The algorithm works as follows.
- Generate descriptors (e.g. Morgan fingerprints) for all the molecules, both any initial seeds plus those to pick from (the candidate pool). For large sets this will be slow, but cannot be avoided.
- If there are no initial seeds select an initial molecule at random from the candidate pool and it becomes the sole member of the picked set.
- From the molecules in the candidate pool find the one that has the maximum value for its minimum distance to molecules in the picked set (hence the MaxMin name), calculating and recording the distances as required. This molecule is the most distant one to those already picked so is transferred to the picked set.
- Iterate back to step 3 until your are complete (e.g. you have picked the required number of molecules).
The key is to think of traversing the table column by column starting from the left. You move all the way down the first column to find the minimum value (3 in this case) and this becomes your first maximum value. Then for the remaining columns you move down the values until you reach a value that is less than or equal to your current maximum. If you hit such a value you know that molecule is more similar than your current candidate so can be discarded, so you can immediately move onto the next column. If you reach the bottom of a column and your minimum value for that column is greater than the minimum value for your current candidate then that compound now becomes your current candidate as it is more distant than the original one. As you traverse the columns you calculate and record the distances if they have not already been calculated. This lazy evaluation of the distances is key to the efficiency of the algorithm. A distance is only calculated if it is needed, and it is never calculated twice. This is the aspect that Roger spotted was not implemented in the old version, and he improved as described in his talk.

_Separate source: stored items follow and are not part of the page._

O -4.593 -4.504 5.945
Mn -6.127 -6.061 5.955
Mn -3.067 -6.062 5.957
Ni -6.122 -3.006 6.015
Ni -3.063 -3.006 6.015
O -4.589 -1.539 5.985
O -1.53 -1.539 5.985
Mn -7.652 -4.554 8.085
Mn -4.593 -4.547 8.084
O -6.122 -2.981 8.069
O -3.062 -2.981 8.069
Ni -4.592 -1.495 8.08
Ni -1.533 -1.496 8.078
O -6.122 -0.03 8.114
O -3.063 -0.03 8.114
Mn -6.132 -2.985 10.201
Mn -3.053 -2.984 10.2
O -4.593 -1.457 10.192
O -1.533 -1.459 10.185
Ni -3.051 -0.012 10.217
Ni -0.015 -0.011 10.218
O -7.651 -4.604 10.262
O -4.592 -4.556 10.257
Ni -4.595 -4.628 12.294
Ni -7.655 -4.476 12.293
O -6.218 -2.964 12.31
O -2.961 -2.956 12.31
O -2.971 -0.042 12.265
O -0.091 -0.034 12.265
Mn -4.597 -1.497 12.394
Mn -1.537 -1.491 12.534
O -1.528 -1.44 14.16

A (10-14) slab with O added as an adsorbate (8 Mn, 8 Ni and 17 O atoms), relaxed in r2SCAN+U with the first 8 atoms held:
33
Lattice="-6.1189 0 0 -3.0595 -6.066 0 0 0 20.803" pbc="T T F"
O -7.652 -4.505 5.946
O -4.593 -4.504 5.945
Mn -6.127 -6.061 5.955
Mn -3.067 -6.062 5.957
Ni -6.122 -3.006 6.015
Ni -3.063 -3.006 6.015
O -4.589 -1.539 5.985
O -1.53 -1.539 5.985
Mn -7.648 -4.553 8.075
Mn -4.597 -4.552 8.074
O -6.122 -2.972 8.082
O -3.063 -2.971 8.055
Ni -4.597 -1.499 8.086
Ni -1.528 -1.499 8.086
O -6.122 -0.043 8.124
O -3.063 -0.046 8.114
Ni -6.122 -6.055 10.213
O -7.67 -4.568 10.212
O -4.574 -4.568 10.212
Mn -3.063 -2.99 10.16
O -4.573 -1.463 10.226
O -1.552 -1.463 10.225
Ni -0.004 -0.003 10.226
Mn -6.122 -2.992 10.259
O -3.063 -6.041 12.313
O -6.122 -5.925 12.26
Ni -7.594 -4.588 12.28
Ni -4.65 -4.589 12.281
O -3.063 -3.383 12.335
O -6.121 -3.036 12.358
Mn -4.634 -1.409 12.467
Mn -1.49 -1.409 12.469
O -3.062 -2.35 13.421

A (10-14) slab with O added as an adsorbate (8 Mn, 8 Ni and 17 O atoms, net moment 0.9 μB), relaxed in r2SCAN+U with the first 8 atoms held:
33
Lattice="-6.1189 0 0 -3.0595 -6.066 0 0 0 20.803" pbc="T T F"
O -7.652 -4.505 5.946
O -4.593 -4.504 5.945
Mn -6.127 -6.061 5.955
Mn -3.067 -6.062 5.957
Ni -6.122 -3.006 6.015
Ni -3.063 -3.006 6.015
O -4.589 -1.539 5.985
O -1.53 -1.539 5.985
Mn -7.649 -4.563 8.069
Mn -4.596 -4.557 8.07
O -6.127 -2.971 8.09
O -3.057 -2.97 8.113
Ni -4.594 -1.495 8.078
Ni -1.53 -1.495 8.09
O -6.128 -0.044 8.105
O -3.056 -0.044 8.102
Ni -6.123 -6.058 10.206
Ni -3.064 -6.065 10.21
O -7.659 -4.552 10.183
O -4.582 -4.551 10.185
Mn -6.125 -2.987 10.209
Mn -3.063 -2.99 10.201
O -4.584 -1.466 10.156
O -1.543 -1.471 10.236
O -6.131 -5.995 12.234
O -3.061 -5.994 12.241
O -6.107 -3.04 12.226
O -3.064 -3.038 12.182
Ni -4.597 -4.563 12.252
Ni -7.648 -4.521 12.25
Mn -4.612 -1.462 12.4
Mn -1.548 -1.457 12.516
O -1.575 -1.502 14.138

A (10-14) slab with O added as an adsorbate (8 Mn, 8 Ni and 17 O atoms, net moment 2 μB), relaxed in r2SCAN+U with the first 8 atoms held:
33
Lattice="-6.1189 0 0 -3.0595 -6.066 0 0 0 20.803" pbc="T T F"
O -7.652 -4.505 5.946
O -4.593 -4.504 5.945
Mn -6.127 -6.061 5.955
Mn -3.067 -6.062 5.957
Ni -6.122 -3.006 6.015
Ni -3.063 -3.006 6.015
O -4.589 -1.539 5.985
O -1.53 -1.539 5.985
Mn -7.651 -4.554 8.077
Mn -4.593 -4.548 8.077
O -6.124 -2.974 8.072
O -3.059 -2.973 8.068
Ni -4.597 -1.497 8.08
Ni -1.531 -1.497 8.089
O -6.126 -0.039 8.113
O -3.06 -0.04 8.115
Ni -3.067 -6.056 10.22
O -7.632 -4.582 10.22
O -4.574 -4.57 10.22
Mn -6.138 -2.993 10.219
Mn -3.063 -2.984 10.194
O -4.597 -1.454 10.193
O -1.528 -1.454 10.245
Ni -3.053 -0.014 10.207
O -3.023 -5.911 12.27
Ni -4.601 -4.607 12.273
Ni -7.648 -4.494 12.272
O -6.048 -3.167 12.317
O -2.943 -2.933 12.309
O -2.998 -0.046 12.269
Mn -4.833 -1.494 12.376
Mn -1.816 -1.473 12.615
O -1.506 -1.427 14.179

A (10-14) slab with O2H added as an adsorbate (1 H, 8 Mn, 8 Ni and 18 O atoms, net moment 1 μB), relaxed in r2SCAN+U with the first 8 atoms held:
35
Lattice="-6.1189 0 0 -3.0595 -6.066 0 0 0 20.803" pbc="T T F"
O -7.652 -4.505 5.946
O -4.593 -4.504 5.945
Mn -6.127 -6.061 5.955
Mn -3.067 -6.062 5.957
Ni -6.122 -3.006 6.015
Ni -3.063 -3.006 6.015
O -4.589 -1.539 5.985
O -1.53 -1.539 5.985
Mn -7.655 -4.556 8.074
Mn -4.591 -4.548 8.074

So what does this all mean? Roger's new version is present in the 2017_09_01 version of RDKit (now released), and the tests we show here use a beta version of this, and compare timings against the 2017_03_03 version that had the old implementation that performs many more unnecessary distance calculations.
The results are shown in this Jupyter notebook.

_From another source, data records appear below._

Relaxed structures from a DFT study of these cases:
- an O vacancy with added 2 H near the interface of amorphous Al2O3 on bixbyite In2O3(001)
- an O vacancy near the interface of amorphous Al2O3 on bixbyite In2O3(001)

They can include metastable forms and reference structures, such as a clean host or a free molecule. Learned potentials proposed many of the starting structures, and made any amorphous part.

A periodic cell (Al44H2In48O137, charge +4), relaxed in r2SCAN:
231
Lattice="10.1571 0 0 0 10.1571 0 0 0 26.5713" pbc="T T T"
O 6.481 4.046 0.069
O 1.968 4.484 0.306
O 3.866 9.456 0.342
In 2.671 7.761 0.956
In 7.854 2.69 1.105
In 0.075 4.941 1.109
In 0.207 9.821 1.064
In 5.281 0.552 1.243
In 7.611 7.735 1.151
In 2.697 2.748 1.256
In 5.346 5.424 1.266
O 9.3 1.229 2.076
O 1.196 6.428 2.134
O 6.306 9.079 2.124
O 4.202 4.014 2.225
O 3.998 6.777 2.335
O 1.71 9.156 2.405
O 3.658 1.311 2.546
O 8.718 4.113 2.484
O 6.787 6.325 2.524
O 9.071 8.648 2.47
O 6.496 1.731 2.612
O 1.358 3.615 2.69
In 7.815 0.108 3.306
In 2.65 5.228 3.301
In 0.47 7.745 3.642
In 9.957 2.65 3.667
In 5.505 7.748 3.652
In 4.911 2.656 3.755
In 2.651 0.132 3.982
In 7.776 5.205 4.053
O 1.33 1.679 4.828
O 6.425 3.662 4.837
O 9.097 6.787 4.802
O 3.994 8.702 4.766
O 6.778 9.179 4.85
O 8.725 1.246 4.867
O 3.639 4.122 4.908
O 1.721 6.328 4.882
O 6.299 6.423 5.236
O 1.243 9.083 5.212
O 4.083 1.317 5.279
O 9.192 4.006 5.263
In 0.139 0.471 6.193
In 2.662 2.683 6.196
In 7.762 2.675 6.205
In 5.198 4.884 6.214
In 0.147 5.558 6.192
In 2.662 7.751 6.194
In 7.74 7.761 6.176
In 5.215 9.942 6.178
O 6.313 1.34 7.179
O 1.242 4.026 7.225
O 4.088 6.414 7.225
O 9.171 9.101 7.169
O 1.696 1.261 7.584
O 9.087 1.708 7.646
O 6.768 4.099 7.574
O 8.714 6.343 7.555
O 6.404 8.724 7.627
O 3.638 9.176 7.563
O 3.988 3.638 7.674
O 1.339 6.786 7.651
In 7.732 0.148 8.346
In 2.664 5.211 8.4
In 0.467 2.682 8.725
In 5.542 2.679 8.72
In 4.857 7.77 8.721
In 9.941 7.759 8.695
In 2.672 0.141 9.075
In 7.731 5.24 9.058
O 6.779 1.254 9.941
O 9.082 3.67 9.865
O 6.374 6.803 9.876
O 1.309 8.716 9.886
O 8.688 9.198 9.911
O 4.004 1.743 9.959
O 1.705 4.127 10.028
O 3.617 6.306 10.006
O 1.261 1.346 10.336
O 6.281 4.041 10.332
O 9.188 6.44 10.339
O 4.075 9.111 10.36
In 7.729 2.725 11.232
In 2.648 7.728 11.25
In 7.733 7.787 11.2
In 0.075 9.993 11.18
In 5.217 0.516 11.254
In 2.642 2.675 11.306
In 0.105 4.866 11.261
In 5.191 5.56 11.28
O 9.197 1.394 12.239
O 6.288 9.142 12.319
O 1.186 6.35 12.446
O 4.069 4.074 12.459
O 6.368 1.834 12.646
O 6.835 6.328 12.576
O 9.041 8.81 12.642
O 1.615 9.121 12.6
O 8.735 4.129 12.653
O 3.647 1.258 12.798
O 1.324 3.539 12.794
O 3.942 6.841 12.787
In 7.734 0.246 13.344
In 2.582 5.148 13.543
In 5.63 7.664 13.712
In 0.339 7.776 13.728
In 4.808 2.72 13.888
In 9.882 2.724 13.862
In 2.616 10.147 14.017
In 7.942 5.361 14.132
O 8.501 1.509 14.915
O 8.918 7.076 14.9
O 6.57 3.829 15.033
O 6.989 9.131 15.033
O 4.261 9.101 15.098
O 1.437 1.105 15.303
O 5.647 1.385 15.278
O 3.034 3.441 15.325
O 6.096 6.407 15.281
O 9.519 4.247 15.372
O 2.313 6.014 15.419
O 1.505 8.593 15.421
H 3.775 8.424 15.589
Al 7.143 2.271 15.679
Al 5.668 9.944 15.887
Al 8.162 8.217 16.023
Al 6.116 5.038 16.304
Al 2.076 2.317 16.541
Al 0.809 9.936 16.541
Al 3.036 4.835 16.592
Al 1.757 7.201 16.699
Al 9.99 4.845 16.932
O 9.421 9.124 16.905
O 4.728 4.418 17.136
O 0.163 6.568 17.294
O 7.099 2.271 17.427
O 1.505 3.92 17.38
O 7.535 5.034 17.387
O 7.285 7.749 17.454
O 1.002 1.187 17.648
O 3.554 2.081 17.587
O 5.921 9.965 17.556
O 2.915 6.259 17.752
O 1.583 8.666 17.905
H 3.399 1.344 18.206
Al 4.727 3.279 18.545
O 9.437 4.102 18.498
Al 7.693 6.414 18.487
Al 9.999 8.126 18.461
Al 7.79 3.467 18.554
Al 6.698 0.946 18.703
Al 6.053 8.448 18.707
O 4.36 8.466 18.982
Al 0.858 3.81 19.234
Al 2.755 8.795 19.34
Al 0.9 0.797 19.379
O 6.325 4.018 19.448
O 5.191 1.762 19.501
Al 3.018 5.987 19.505
O 6.308 6.745 19.467
O 3.67 4.204 19.606
O 8.997 7.029 19.55
O 9.929 9.56 19.645
O 2.603 0.377 19.717
O 7.093 9.626 19.656
O 7.857 2.002 19.757
O 0.445 2.321 20.116
O 1.456 5.178 20.062
O 2.129 7.451 20.267
Al 5.901 5.472 20.666
Al 4.071 0.913 20.846
Al 8.461 9.61 20.765
Al 6.388 2.596 20.902
O 4.241 6.24 20.988
Al 8.61 6.716 21.348
Al 9.215 2.335 21.436
Al 3.688 3.985 21.422
O 3.166 2.29 21.643
O 5.406 3.974 21.731
O 7.337 5.602 21.67
Al 1.581 6.171 21.671
O 5.662 1.165 21.77
O 3.73 9.477 21.77
O 9.158 0.596 21.93
O 7.955 8.294 21.857
O 7.713 3.014 21.991
O 10.032 6.085 22.118
Al 3.964 7.688 22.113
O 2.395 4.605 22.413
O 0.086 3.348 22.471
Al 1.757 2.8 22.794
O 2.414 7.287 22.839
O 1.447 0.947 22.936
Al 6.967 4.177 23.144
Al 2.923 0.011 23.198
Al 10.117 0.095 23.407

First we look at the LazyPick method:
picks = mmp.LazyPick(fn, len(benzodiazepines), start_with + how_many_to_pick, list(range(start_with)))
fn
: This is the distance functionlen(benzodiazepines)

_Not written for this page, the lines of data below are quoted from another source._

Relaxed structures from a DFT study of tricarbonyl(1,3-cyclohexadiene)ruthenium adsorbed on Si(100)-(2×1), with one H on each dimer atom

They can include metastable forms and reference structures, such as a clean host or a free molecule. Learned potentials proposed many of the starting structures, and made any amorphous part.

A slab (C9H32O3RuSi56), relaxed in r2SCAN+rVV10 with the first 32 atoms held:
101
Lattice="10.8715 0 0 0 10.8715 0 0 0 31" pbc="T T F"
H 0.806 0.806 5.006
H 6.239 0.804 5
H 1.912 1.912 5.006
H 7.35 1.914 5
H 3.524 3.524 5.006
H 8.957 3.522 5
H 4.63 4.63 5.006
H 10.068 4.632 5
H 0.804 6.239 5
H 6.242 6.242 5.006
H 7.348 7.348 5.006
H 1.914 7.35 5
H 3.522 8.957 5
H 8.959 8.959 5.006
H 4.632 10.068 5
H 10.066 10.066 5.006
Si 0 0 5.928
Si 5.436 0 5.928
Si 2.718 2.718 5.928
Si 8.154 2.718 5.928
Si 0 5.436 5.928
Si 5.436 5.436 5.928
Si 2.718 8.154 5.928
Si 8.154 8.154 5.928
Si 4.077 1.359 7.287
Si 9.513 1.359 7.287
Si 1.359 4.077 7.287
Si 6.795 4.077 7.287
Si 4.077 6.795 7.287
Si 9.513 6.795 7.287
Si 1.359 9.513 7.287
Si 6.795 9.513 7.287
Si 8.13 0.024 8.643
Si 5.46 2.695 8.643
Si 10.849 2.741 8.645
Si 8.177 5.412 8.645
Si 2.694 5.459 8.642
Si 0.024 8.131 8.643
Si 5.413 8.177 8.644
Si 2.741 10.849 8.645
Si 1.359 1.36 9.921
Si 4.076 4.077 9.915
Si 6.795 6.794 9.919
Si 9.514 9.514 9.915
Si 6.797 1.361 10.084
Si 9.512 4.076 10.087
Si 1.358 6.793 10.083
Si 4.078 9.513 10.085
Si 10.868 0.003 11.234
Si 2.721 2.72 11.234
Si 5.433 5.434 11.233
Si 8.156 8.156 11.23
Si 5.439 0.003 11.483
Si 8.154 2.718 11.49
Si 0.001 5.434 11.486
Si 2.717 8.152 11.482
Si 9.587 1.281 12.734
Si 4.007 1.439 12.726
Si 1.439 4.002 12.728
Si 6.715 4.152 12.726
Si 4.15 6.718 12.725
Si 9.438 6.872 12.723
Si 6.873 9.439 12.72
Si 1.283 9.588 12.719
Si 2.219 0.501 13.936
Si 0.518 2.201 13.934
Si 7.635 5.953 13.925
Si 5.937 7.655 13.937
Si 10.366 8.663 13.939
Si 8.66 10.361 13.949
Si 4.929 3.228 13.953
Si 3.226 4.93 13.951
H 2.591 0.126 15.333
H 0.162 2.565 15.335
H 2.85 5.306 15.347
H 7.998 5.585 15.32
H 5.569 8.031 15.334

: the total number of descriptors, the initial seeds plus those to pick fromstart_with + how_many_to_pick
: the number of indexes to return (including the initial seeds)list(range(start_with))
: a list of the indexes of those in the initial pick list. Typically [1,,2,3...], but can be None
We compare this to the LazyBitVectorPick function. This does not allow a distance function to be defined but instead uses Tamimoto distance between the bit vectors. Whilst this is a restriction, that's exactly what we are using, and what most people will want to use in most cases, so it's not too much of a limitation. The plus side is that this allows less too and fro between the C++ and Python layers so performs much better.
picks = mmp.LazyBitVectorPick(benzodiazepines, len(benzodiazepines), start_with + how_many_to_pick, list(range(start_with)))
Method | Seeds | Picks | Old time | New time | Improvement
LazyPick | 0 | 100 | 17.5 | 0.67 | 26
LazyPick | 0 | 1000 | 1523.9 | 13.94 | 109
LazyPick | 100 | 100 | 81.6 | 1.41 | 58
LazyPick | 1000 | 1000 | ND | 27.22 |
LazyBitVectorPick | 0 | 100 | 12.9 | 0.09 | 143
LazyBitVectorPick | 0 | 1000 | 1466.7 | 1.39 | 1055
LazyBitVectorPick | 100 | 100 | 72.1 | 0.18 | 401
LazyBitVectorPick | 1000 | 100 | 761.3 | 0.54 | 1410
LazyBitVectorPick | 100 | 1000 | 3105.8 | 1.38 | 2251
LazyBitVectorPick | 1000 | 1000 | ND | 3.03 |
LazyBitVectorPick | 5000 | 1000 | ND | 7.37 |
LazyBitVectorPick | 5000 | 5000 | ND | 7.37 |
Times are in seconds and averages of 3 replicates.Firstly you'll notice that the LazyBitVectorPick function is significantly faster than the LazyPick one especially for the new algorithm. As a result additional calculations were done with just LazyBitVectorPick.
The new algorithm is most remarkable in the way it scales, and the bigger the problem to solve the bigger the improvement. Large studies that are impractical with the old algorithm now run in seconds.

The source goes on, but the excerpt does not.